**GOAL OF THE EXERCISE**:
Answer these three questions from the forum page on self-respect below.
1. What can people join while new account registrations are not available?
2. Why did the writer put down personal accomplishments when younger?
3. According to the last paragraph, what happens to the writer's mind and behavior when something goes bad and the insecurities snowball?

**PAGE EXCERPT**:

• Welcome to NoFap! We do not currently have the resources to allow for new account registrations. In the meantime, you can join our weekly accountability groups.

How do I gain self-respect?

Do you feel like you value yourself (have confidence; are happy with your life, etc.)?

  • Yes

    Votes: 5 45.5%
  • No

    Votes: 7 63.6%

  • Total voters
    11

FezMan76

Fapstronaut
I've noticed recently, becoming stronger and stronger, the distaste for myself that I had starting to rise up from where I thought I'd buried it within myself.
This self-hatred that I lied to myself about having gotten rid of, I've noticed, is what keeps bringing back my insecurities. For example, I've been insecure about my weight recently (which is only a concern because of sports), about my lack of real strong friendships or relationships at the moment, about my jokes and conversation topics not being good enough, etc.
Now that I come to think of it, this is something that I guess I've had before I even discovered pornography. When I was younger I used to put down my own accomplishments because I thought that being too proud would inflate my ego and turn me into a terrible person. I also did and still worry a lot about living up to my own standards of perfection and those of my family. I also never liked how I looked.
These issues have always been persistent in myself, and are now stronger than ever within me. This is the part that I can blame porn for, since watching it and indulging in endless pleasure void of any real meaning kept bringing me back to an ever lonelier, more depressed state every time I did it and every time the types of porn I watched escalated in intensity, which led to my inaction in these areas of life, such as getting my ass in shape, making new relationships with people, etc. I wasted years of my life because of the addiction and severely harmed the few close bonds that I still had, both which I am now trying to recover.
I don't want to go into a big ramble about how I suffered and I'm victim to the world, but rather, I want to speak about how I've been a victim to my own mentality that puts me down even when I accomplish good things and has put me down even further because of PMOing, completely decimating all value left in myself. Whenever something goes bad my insecurities arise and snowball, causing my mind to react negatively and my behavior to become more defensive.

**INFORMATION SUPPLIED**:
the search. Of 63 main-group ones, 59 kept their ionisation energies and adiabatic affinity within 0.05 eV (about 0.5% of an ionisation energy), and in 1 a value changed by over 0.2 eV or only one search found the ion. Of 57 with a transition metal, 54 kept their ionisation energies and adiabatic affinity within 0.05 eV (about 0.5% of an ionisation energy), and in none a value changed by over 0.2 eV or only one search found the ion.", "check_in_a_second_code": "Psi4 1.11 repeated ωB97M-V's single points for 56 small molecules drawn at random, from its own first guess and with no search for the electronic state. Of 99 adiabatic ionisation energies and affinities, 88 agree within 0.02 eV (about 0.2% of an ionisation energy, or 1% of an affinity), and 9 differ by over 0.1 eV. In 8 of those Psi4's total energies are the higher, as they would be if it stopped in a higher state. The median difference is 0.3 meV. ", "doubts": ["Some of these results are doubtful; see the notes after them."], "ionisation": {"vertical_ionisation_energy": {"eV": {"ωB97M-V": 7.23, "PBE0-D3(BJ)": 7.11, "r²SCAN-D4": 6.98, "B2GP-PLYP-D3(BJ)": 7.0}, "agreement": "They agree on its sign, and span 0.25 eV (3% of ωB97M-V's).", "of_which_eV": {"spin–orbit": 0.03}}, "adiabatic_ionisation_energy": {"the_ion_is": "rearranged", "eV": {"ωB97M-V": 6.74, "PBE0-D3(BJ)": 6.62, "r²SCAN-D4": 6.54, "B2GP-PLYP-D3(BJ)": 6.57}, "agreement": "They agree on its sign, and span 0.20 eV (3% of ωB97M-V's).", "of_which_eV": {"zero-point": 0.02, "spin–orbit": 0.01}}, "the_ion's_relaxation_from_the_neutral's_structure_in_ωB97M-V_eV": -0.5, "the_orbital_that_is_emptied_in_ωB97M-V": {"percent_on": {"Ta 5d": 73, "Cl 3p": 17, "beyond the free atoms' filled and partly filled shells": 5}, "rms_radius_Å": 1.6, "without_that_electron_it_is_a": "singlet"}, "notes": ["TaEtCl3⁺ has 1 new Ta–H contact at a bonding distance (2.30 Å).", "A spectrum is unlikely to show the adiabatic value, since that form is so unlike the neutral, and a barrier may lie between them."]}, "attachment": {"vertical_electron_affinity": {"eV": {"ωB97M-V": 1.13, "PBE0-D3(BJ)": 1.1, "r²SCAN-D4": 1.04, "B2GP-PLYP-D3(BJ)": 1.0}, "agreement": "They agree on its sign, and span 0.13 eV (12% of ωB97M-V's).", "of_which_eV": {"spin–orbit": 0.02}}, "adiabatic_electron_affinity": {"eV": {"ωB97M-V": 1.44, "PBE0-D3(BJ)": 1.34, "r²SCAN-D4": 1.28, "B2GP-PLYP-D3(BJ)": 1.28}, "agreement": "They agree on its sign, and span 0.16 eV (11% of ωB97M-V's).", "of_which_eV": {"zero-point": 0.04, "spin–orbit": 0.01}}, "anion's_vertical_detachment_energy": {"eV": {"ωB97M-V": 1.83, "PBE0-D3(BJ)": 1.78, "r²SCAN-D4": 1.73, "B2GP-PLYP-D3(BJ)": 1.69}, "agreement": "They agree on its sign, and span 0.14 eV (8% of ωB97M-V's).", "of_which_eV": {"spin–orbit": 0.01}}, "the_ion's_relaxation_from_the_neutral's_structure_in_ωB97M-V_eV": -0.28, "the_extra_electron's_orbital_in_the_relaxed_anion_in_ωB97M-V": {"percent_on": {"Ta 5d": 76, "Cl 3p": 15, "beyond the free atoms' filled and partly filled shells": 6}, "rms_radius_Å": 1.7, "without_that_electron_it_is_a": "doublet"}}, "breaking": {"a_threshold_is": "The least energy that an electron has to bring, for two parts at rest in their lowest forms. An ion can appear later than that, since no barrier or rate of breaking is calculated, and attachment happens only at the molecule's resonances, which aren't calculated either. A negative threshold means that the step gives out energy. To break a bond into neutrals or an ion pair, an electron usually has to excite the molecule first, which can take several eV more than the energy given. Only the breaks that are listed were calculated, and another, such as one within a ligand or the loss of H2 or HX, may need less.", "breaks": [{"parts": [{"species": "TaCl3", "name": "tantalum trichloride", "spins": {"TaCl3": "singlet", "TaCl3⁺": "doublet", "TaCl3⁻": "quartet"}, "in_ωB97M-V_eV": {"adiabatic ionisation energy": 7.69, "adiabatic electron affinity": 1.27}}, {"species": "C2H5", "name": "ethyl radical", "spins": {"C2H5": "doublet", "C2H5⁺": "singlet", "C2H5⁻": "singlet"}, "in_ωB97M-V_eV": {"adiabatic ionisation energy": 7.99, "adiabatic electron affinity": -0.24}}], "thresholds": [{"bond dissociation energy at 0 K": "TaEtCl3 → TaCl3 + C2H5", "eV": {"ωB97M-V": 2.65, "PBE0-D3(BJ)": 2.72, "r²SCAN-D4": 2.57, "B2GP-PLYP-D3(BJ)": 2.75}, "agreement": "They agree on its sign, and span 0.18 eV (7% of ωB97M-V's).", "of_which_eV": {"zero-point": -0.13, "spin–orbit": -0.12}}, {"dissociative ionisation": "e⁻ + TaEtCl3 → TaCl3⁺ + C2H5 + 2 e⁻", "eV": {"ωB97M-V": 10.34, "PBE0-D3(BJ)": 10.24, "r²SCAN-D4": 10.06, "B2GP-PLYP-D3(BJ)": 10.25}, "agreement": "They agree on its sign, and span 0.28 eV (3% of ωB97M-V's).", "of_which_eV": {"zero-point": -0.12, "spin–orbit": 0.04}, "dissociation_energy_of_TaEtCl3⁺_into_these_in_ωB97M-V_eV": 3.6}, {"dissociative ionisation": "e⁻ + TaEtCl3 → TaCl3 + C2H5⁺ + 2 e⁻", "eV": {"ωB97M-V": 10.64, "PBE0-D3(BJ)": 10.89, "r²SCAN-D4": 10.86, "B2GP-PLYP-D3(BJ)": 10.84}, "agreement": "They agree on its sign, and span 0.25 eV (2% of ωB97M-V's).", "of_which_eV": {"zero-point": -0.1, "spin–orbit": -0.12}, "dissociation_energy_of_TaEtCl3⁺_into_these_in_ωB97M-V_eV": 3.9}, {"dissociative attachment": "e⁻ + TaEtCl3 → TaCl3⁻ + C2H5", "eV": {"ωB97M-V": 1.38, "PBE0-D3(BJ)": 1.31, "r²SCAN-D4": 1.29, "B2GP-PLYP-D3(BJ)": 1.51}, "agreement": "They agree on its sign, and span 0.22 eV (16% of ωB97M-V's).", "of_which_eV": {"zero-point": -0.15, "spin–orbit": 0.05}, "dissociation_energy_of_TaEtCl3⁻_into_these_in_ωB97M-V_eV": 2.82}, {"dissociative attachment": "e⁻ + TaEtCl3 → TaCl3 + C2H5⁻", "eV": {"ωB97M-V": 2.89, "PBE0-D3(BJ)": 3.11, "r²SCAN-D4": 3.01, "B2GP-PLYP-D3(BJ)": 3.09}, "agreement": "They agree on its sign, and span 0.22 eV (8% of ωB97M-V's).", "of_which_eV": {"zero-point": -0.17, "spin–orbit": -0.12}, "dissociation_energy_of_TaEtCl3⁻_into_these_in_ωB97M-V_eV": 4.33}, {"ion pair": "e⁻ + TaEtCl3 → TaCl3⁻ + C2H5⁺ + e⁻", "eV": {"ωB97M-V": 9.37, "PBE0-D3(BJ)": 9.47, "r²SCAN-D4": 9.57, "B2GP-PLYP-D3(BJ)": 9.6}, "agreement": "They agree on its sign, and span 0.23 eV (2% of ωB97M-V's).", "of_which_eV": {"zero-point": -0.11, "spin–orbit": 0.05}}]}, {"parts": [{"species": "TaEtCl2", "name": "dichloro(ethyl)tantalum", "spins": {"TaEtCl2": "triplet", "TaEtCl2⁺": "doublet", "TaEtCl2⁻": "doublet"}, "in_ωB97M-V_eV": {"adiabatic ionisation energy, to TaEtCl2⁺ (rearranged)": 6.66, "adiabatic electron affinity": 1.12}, "notes": ["TaEtCl2⁺ has 1 new Ta–C contact at a bonding distance (2.44 Å) and 1 new Ta–H contact at a bonding distance (2.03 Å).", "In the search's def2-SVP, the lowest form with the neutral's bonds is a quartet 2.3 eV higher, which may not be a minimum."]}, {"species": "Cl", "name": "chlorine atom", "spins": {"Cl": "doublet", "Cl⁺": "triplet", "Cl⁻": "singlet"}, "in_ωB97M-V_eV": {"adiabatic ionisation energy": 12.99, "adiabatic electron affinity": 3.59}}], "thresholds": [{"bond dissociation energy at 0 K": "TaEtCl3 → TaEtCl2 + Cl", "eV": {"ωB97M-V": 4.69, "PBE0-D3(BJ)": 4.66, "r²SCAN-D4": 4.74, "B2GP-PLYP-D3(BJ)": 4.73}, "agreement": "They agree on its sign, and span 0.08 eV (2% of ωB97M-V's).", "of_which_eV": {"zero-point": -0.05, "spin–orbit": -0.05}}, {"dissociative ionisation": "e⁻ + TaEtCl3 → TaEtCl2⁺ (rearranged) + Cl + 2 e⁻", "eV": {"ωB97M-V": 11.35, "PBE0-D3(BJ)": 11.26, "r²SCAN-D4": 11.28, "B2GP-PLYP-D3(BJ)": 11.31}, "agreement": "They agree on its sign, and span 0.09 eV (1% of ωB97M-V's).", "of_which_eV": {"zero-point": -0.04, "spin–orbit": -0.03}, "dissociation_energy_of_TaEtCl3⁺_into_these_in_ωB97M-V_eV": 4.61}, {"dissociative ionisation": "e⁻ + TaEtCl3 → TaEtCl2 + Cl⁺ + 2 e⁻", "eV": {"ωB97M-V": 17.68, "PBE0-D3(BJ)": 17.63, "r²SCAN-D4": 17.77, "B2GP-PLYP-D3(BJ)": 17.62}, "agreement": "They agree on its sign, and span 0.15 eV (1% of ωB97M-V's).", "of_which_eV": {"zero-point": -0.05, "spin–orbit": -0.03}, "dissociation_energy_of_TaEtCl3⁺_into_these_in_ωB97M-V_eV": 10.94}, {"dissociative attachment": "e⁻ + TaEtCl3 → TaEtCl2⁻ + Cl", "eV": {"ωB97M-V": 3.57, "PBE0-D3(BJ)": 3.73, "r²SCAN-D4": 3.77, "B2GP-PLYP-D3(BJ)": 3.65}, "agreement": "They agree on its sign, and span 0.20 eV (6% of ωB97M-V's).", "of_which_eV": {"zero-point": -0.07, "spin–orbit": -0.12}, "dissociation_energy_of_TaEtCl3⁻_into_these_in_ωB97M-V_eV": 5.01}, {"dissociative attachment": "e⁻ + TaEtCl3 → TaEtCl2 + Cl⁻", "eV": {"ωB97M-V": 1.11, "PBE0-D3(BJ)": 1.14, "r²SCAN-D4": 1.17, "B2GP-PLYP-D3(BJ)": 1.23}, "agreement": "They agree on its sign, and span 0.12 eV (11% of ωB97M-V's).", "of_which_eV": {"zero-point": -0.05, "spin–orbit": -0.01}, "dissociation_energy_of_TaEtCl3⁻_into_these_in_ωB97M-V_eV": 2.55}, {"ion pair": "e⁻ + TaEtCl3 → TaEtCl2⁺ (rearranged) + Cl⁻ + e⁻", "eV": {"ωB97M-V": 7.77, "PBE0-D3(BJ)": 7.74, "r²SCAN-D4": 7.71, "B2GP-PLYP-D3(BJ)": 7.8}, "agreement": "They agree on its sign, and span 0.09 eV (1% of ωB97M-V's).", "of_which_eV": {"zero-point": -0.04, "spin–orbit": 0.01}}]}], "notes": ["In ωB97M-V the lowest dissociative ionisation here is e⁻ + TaEtCl3 → TaCl3⁺ + C2H5 + 2 e⁻, at 10.34 eV. It's the lowest in the other methods too.", "In ωB97M-V the lowest dissociative attachment here is e⁻ + TaEtCl3 → TaEtCl2 + Cl⁻, at 1.11 eV. It's the lowest in the other methods too."]}, "structures": [{"species": "TaEtCl3", "spin": "doublet", "⟨S²⟩_in_ωB97M-V": 0.75, "in_ωB97X-D3(BJ)": {"parts": [{"part": "Ta", "count": 1, "Hirshfeld_charge_e": 0.56, "Hirshfeld_spin": 0.8}, {"part": "Et", "count": 1, "distances_Å": {"Ta–C": 2.12}, "Hirshfeld_charge_e": -0.11, "Hirshfeld_spin": 0.04}, {"part": "Cl", "count": 2, "distances_Å": {"Ta–Cl": 2.286}, "Hirshfeld_charge_e": -0.14, "Hirshfeld_spin": 0.04}, {"part": "Cl", "count": 1, "distances_Å": {"Ta–Cl": 2.291}, "Hirshfeld_charge_e": -0.17, "Hirshfeld_spin": 0.06}], "angles_degrees": {"C–Ta–Cl": [99, 115], "Cl–Ta–Cl": [108, 128]}, "zero_point_energy_eV": 1.844, "atoms_Å": "Ta 0.000 0.000 0.000; C 0.870 -0.346 -2.942; C 0.386 -1.158 -1.734; H 0.128 0.398 -3.243; H 1.058 -0.990 -3.806; H 1.800 0.182 -2.719; H -0.540 -1.702 -1.965; H 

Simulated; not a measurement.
{"kind": "a ferroelectric domain wall in a random alloy", "material": "Al₀.₇₅₀Mg₀.₁₂₅Zr₀.₁₂₅N", "phase": "wurtzite (P6₃mc), whose non-polar parent has flat hexagonal layers. That phase is assumed, and needn't be the stable one, nor switch in practice", "condition": "on its own relaxed lattice", "wall": "180° wall on (11-20), the armchair inversion boundary", "method": "Plane-wave PAW DFT at 0 K, with no applied field and no zero-point energy, in the DFT code, whose builds are named with the runs below. The main method is r²SCAN+rVV10, on whose forces the structures were relaxed. The periodic cell has 240 sites and two walls, and is 24 Å long. It holds one random arrangement (number 1), with the guests spread evenly over the planes, and its lattice is the single domain's, relaxed in the host's shape. The wall's energy is the mean of four walls, from two cells in which the domains have changed places, so that the alloy's local preference for either domain cancels. One wall was then put at four places, 1.6 Å apart, which climbing elastic bands join, with the wall held flat, so that all the rows of atoms in one plane reverse together. A wall that moves row by row meets lower barriers. The learned potential PET-MAD proposed starts and steps. It relaxed 6 shaken copies of each single domain, 11 of each place of the wall and several starting paths for each band, and DFT tried the lowest. A copy of a single domain in which a row had reversed wasn't counted, though in a rich alloy one can be lower. The values in r²SCAN, PBEsol, LDA and HSE06 are single points on the main method's structures, stretched as each one's lattice of the pure host is, which tend to agree better than separate relaxations would. The DFT code's energies are on a shifted 2×2×1 k-mesh, at a cutoff of 540 eV (510 in HSE06). Its search for lower electronic states was on for each of those points, which were closed shells, without spin.", "numerical_checks": "One arrangement in a small cell is only a sample. Along one series of AlScN the wall's energy strayed from a smooth trend by up to about 20%. Barriers hold only for the cell that is named, since in AlN eight lone defects' effects on one changed by 100% of their mean size, on average, in a cell of twice the area.", "series": ["The 180° wall on (11-20), the armchair inversion boundary, in AlN alloyed with Mg and Zr in the ratio 1:1, in arrangement 1, changing the share of its Al that is replaced", "The 180° wall on (11-20), the armchair inversion boundary, in AlN with about 25% of its Al replaced, in arrangement 1, changing the guests"], "lab_check": "No measured barrier or binding energy was found, nor any directly measured wall energy, so those are unchecked. The main method met five of six marks on walls' structure and gap, which were set beforehand. At GaN's (10-10) wall one domain's Ga layers lie 7.5 pm along c from the other's N layers, against a measured 8 ± 1 (7% less), and the wall expands by 4.7 pm, against 0 ± 4, which is the miss (1.7% of the planes' spacing; Labat et al., doi:10.1021/acsnano.5b03857). That plane is lower than (11-20), as is seen. The gap there is unchanged within 0.4%, where luminescence suggests a fall of 0.55% (arXiv:1607.04036). That met its mark only barely, so small changes of a gap shouldn't be trusted. In GaN with 31% Sc, the steps between facing columns are 2% larger for the metals, and 15% smaller for N, than those imaged in a film that its authors modelled at that share (arXiv:2312.08645).", "wall_energy_mJ_per_m2": {"r²SCAN+rVV10": 261, "r²SCAN": 251, "PBEsol": 246, "LDA": 258, "HSE06": 246}, "mean_barrier_of_the_three_steps_in_both_directions_mJ_per_m2": {"r²SCAN+rVV10": 187, "r²SCAN": 187, "PBEsol": 169, "LDA": 179, "HSE06": 183}, "agreement": "The methods agree on the sign of the wall's energy, and span 6% of the largest value. The methods agree on the sign of the mean barrier to one step of the wall, and span 10% of the largest value.", "frame": "The wall lies in the xy plane, with the domain A above it and B below, and a step moves it upwards, so that B grows. From the non-polar parent, A's cations are shifted against its anions towards +x, and B's towards −x, and at a 90° wall both towards +z as well. A row is a line of atoms along x.", "steps": [{"band": 1, "cations_in_the_rows_that_reverse": {"Al": 6, "Mg": 1, "Zr": 1}, "barrier_upwards_and_downwards_eV": {"r²SCAN+rVV10": [1.215, 1.408], "r²SCAN": [1.223, 1.406], "PBEsol": [1.093, 1.246], "LDA": [1.137, 1.318], "HSE06": [1.184, 1.371]}}, {"band": 2, "cations_in_the_rows_that_reverse": {"Al": 6, "Mg": 1, "Zr": 1}, "barrier_upwards_and_downwards_eV": {"r²SCAN+rVV10": [1.577, 1.259], "r²SCAN": [1.576, 1.27], "PBEsol": [1.445, 1.185], "LDA": [1.498, 1.204], "HSE06": [1.542, 1.242]}}, {"band": 3, "cations_in_the_rows_that_reverse": {"Al": 6, "Mg": 1, "Zr": 1}, "barrier_upwards_and_downwards_eV": {"r²SCAN+rVV10": [0.976, 1.384], "r²SCAN": [0.977, 1.385], "PBEsol": [0.886, 1.257], "LDA": [0.926, 1.305], "HSE06": [0.948, 1.351]}}], "in_r²SCAN+rVV10": {"lattice_Å": {"a": 3.209, "c": 5.019}, "shift_between_the_domains_as_a_share_of_the_pure_host's": 0.953, "wall's_area_in_the_cell_Å2": 111.6, "pure_host's_wall_energy_mJ_per_m2": 299, "bonds_and_charges": {"about": "An ion's neighbours are the counter-ions within 1.27 times the mean of its three shortest bonds.", "in_a_single_domain": {"Al": {"ions_by_number_of_neighbours": {"4": 90}, "shortest_mean_longest_bond_Å": [1.806, 1.906, 2.029], "least_and_most_Bader_charge": [2.48, 2.5]}, "N": {"least_and_most_Bader_charge": [-2.5, -1.97]}, "Mg": {"ions_by_number_of_neighbours": {"4": 15}, "shortest_mean_longest_bond_Å": [1.98, 2.053, 2.144], "least_and_most_Bader_charge": [1.69, 1.7]}, "Zr": {"ions_by_number_of_neighbours": {"4": 15}, "shortest_mean_longest_bond_Å": [1.944, 2.056, 2.196], "least_and_most_Bader_charge": [2.26, 2.31]}}, "within_2.9_Å_of_the_walls": {"Al": {"ions_by_number_of_neighbours": {"4": 48}, "shortest_mean_longest_bond_Å": [1.798, 1.902, 2.072], "least_and_most_Bader_charge": [2.49, 2.51]}, "N": {"least_and_most_Bader_charge": [-2.51, -1.95]}, "Mg": {"ions_by_number_of_neighbours": {"4": 8}, "shortest_mean_longest_bond_Å": [1.967, 2.038, 2.124], "least_and_most_Bader_charge": [1.69, 1.7]}, "Zr": {"ions_by_number_of_neighbours": {"4": 8}, "shortest_mean_longest_bond_Å": [1.945, 2.055, 2.183], "least_and_most_Bader_charge": [2.28, 2.32]}}}}, "gap_on_the_k-mesh,_which_misses_Γ,_in_a_single_domain_and_with_the_walls_eV": {"r²SCAN+rVV10": [2.85, 2.92], "HSE06": [3.64, 3.73]}, "structure_in_r²SCAN+rVV10": {"about": "The atoms within 2.9 Å of the plane where the domains were joined, in Å.", "cell": [[10.039, 0.0, 0.0], [0.0, 11.116, 0.0], [-0.038, 2.747, 24.134]], "atoms": ["Al -0.232 4.541 -2.425", "Al 2.197 6.346 -2.424", "N 0.299 6.385 -2.407", "N 2.690 4.524 -2.425", "Al -0.248 10.163 -2.470", "Al 2.188 0.895 -2.408", "N 0.302 0.852 -2.458", "N 2.741 10.192 -2.299", "Mg 4.736 4.513 -2.388", "Al 7.303 6.333 -2.354", "N 5.427 6.456 -2.255", "N 7.881 4.548 -2.460", "Zr 4.787 10.196 -2.382", "Al 7.342 0.977 -2.469", "N 5.454 0.954 -2.556", "N 7.830 10.249 -2.492", "Al -0.188 1.796 -0.845", "Al 2.199 3.597 -0.869", "N 0.282 3.648 -0.819", "N 2.657 1.802 -0.847", "Al -0.150 7.260 -0.827", "Al 2.128 9.161 -0.848", "N 0.122 9.171 -0.850", "N 2.691 7.347 -0.854", "Mg 4.740 1.806 -0.870", "Al 7.384 3.585 -0.879", "N 5.478 3.626 -0.770", "N 7.953 1.853 -0.967", "Al 4.635 7.365 -0.838", "Zr 7.549 9.146 -0.753", "N 5.368 9.064 -0.747", "N 7.965 7.109 -0.796", "Al 0.394 10.120 0.884", "Al 2.751 0.777 0.748", "N 0.026 0.853 0.810", "N 2.306 10.043 0.783", "Al 0.438 4.536 0.843", "Al 2.793 6.427 0.833", "N -0.035 6.354 0.869", "N 2.403 4.562 0.823", "Al 5.395 10.055 0.880", "Mg 7.974 0.902 0.833", "N 4.685 0.624 0.779", "N 7.256 10.182 0.882", "Zr 5.423 4.658 0.877", "Al 8.098 6.295 0.856", "N 4.708 6.575 0.820", "N 7.544 4.506 0.871", "Al 0.483 7.374 2.393", "Al 2.886 9.223 2.405", "N -0.133 9.077 2.296", "N 2.369 7.335 2.430", "Al 0.458 1.747 2.415", "Al 2.821 3.613 2.421", "N -0.100 3.623 2.428", "N 2.409 1.777 2.379", "Al 5.372 7.389 2.346", "Mg 7.927 9.207 2.462", "N 4.851 9.177 2.452", "N 7.258 7.199 2.279", "Zr 5.300 1.675 2.404", "Al 8.043 3.551 2.449", "N 4.722 3.645 2.548", "N 7.340 1.840 2.533"]}, "run_times": ["r²SCAN+rVV10 relaxation of the unit cell, with starts or steps proposed by the learned potential PET-MAD, and its Berry phases (4 atoms): 26 s on 8 vCPUs (AMD EPYC).", "r²SCAN+rVV10 relaxations and elastic bands of a clean wall in the DFT code, with starts or steps proposed by the learned potential PET-MAD (60 atoms): 322 s on 8 vCPUs (AMD EPYC).", "r²SCAN+rVV10 single points, with a search for lower electronic states (60 atoms): 61 s on 8 vCPUs (AMD EPYC).", "r²SCAN+rVV10 relaxations of the alloy's two single domains, in the DFT code, with starts or steps proposed by the learned potential PET-MAD (240 atoms): 807 s on 16 vCPUs (Intel Xeon).", "r²SCAN+rVV10 relaxations of the alloy with the wall at one place, in the DFT code, with starts or steps proposed by the learned potential PET-MAD, 5 runs (240 atoms): 291 to 492 s each on 16 vCPUs (AMD EPYC 9755, Intel Xeon, Intel Xeon 6975P-C).", "r²SCAN+rVV10 elastic bands of one step of the wall, in the DFT code, with starts or steps proposed by the learned potential PET-MAD, 3 runs (240 atoms): 2,113 to 3,544 s each on 16 vCPUs (Intel Xeon).", "r²SCAN+rVV10 single points, with a search for lower electronic states (240 atoms): 2,537 s on 16 vCPUs (Intel Xeon).", "r²SCAN relaxation of the unit cell, with starts or steps proposed by the learned potential PET-MAD, and its Berry phases (4 atoms): 22 s on 8 vCPUs (AMD EPYC).", "r²SCAN single points, with a search for lower electronic states (240 atoms): 1,568 s on 16 vCPUs (Intel Xeon).", "PBEsol relaxation of the unit cell, with starts or steps proposed by the learned potential PET-MAD, and its Berry phases (4 atoms): 20 s on 8 vCPUs (AMD EPYC).", "PBEsol single points, with a search for lower electronic states (240 atoms): 1,307 s on 16 vCPUs (Intel Xeon).", "LDA relaxation of the unit cell, with starts or steps proposed by the learned potential PET-MAD, and its Berry phases (4 atoms): 17 s on 8 vCPUs (AMD EPYC).", "LDA single points, with a search for lower electronic states (240 atoms): 523 s on 16 vCPUs (Intel Xeon).", "HSE06 relaxation of the unit cell, with starts or steps proposed by the learned potential PET-MAD (4 atoms): 19 s on 8 vCPUs (AMD EPYC).", "HSE06 single points, with a search for lower electronic states (240 atoms): 7,251 s on 16 vCPUs (AMD EPYC)."]}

**SOLVED EXERCISE**:
1. The weekly accountability groups.
2. The writer thought that being too proud would inflate the writer's ego and turn the writer into a terrible person.
3. The writer's mind reacts negatively and the writer's behavior becomes more defensive.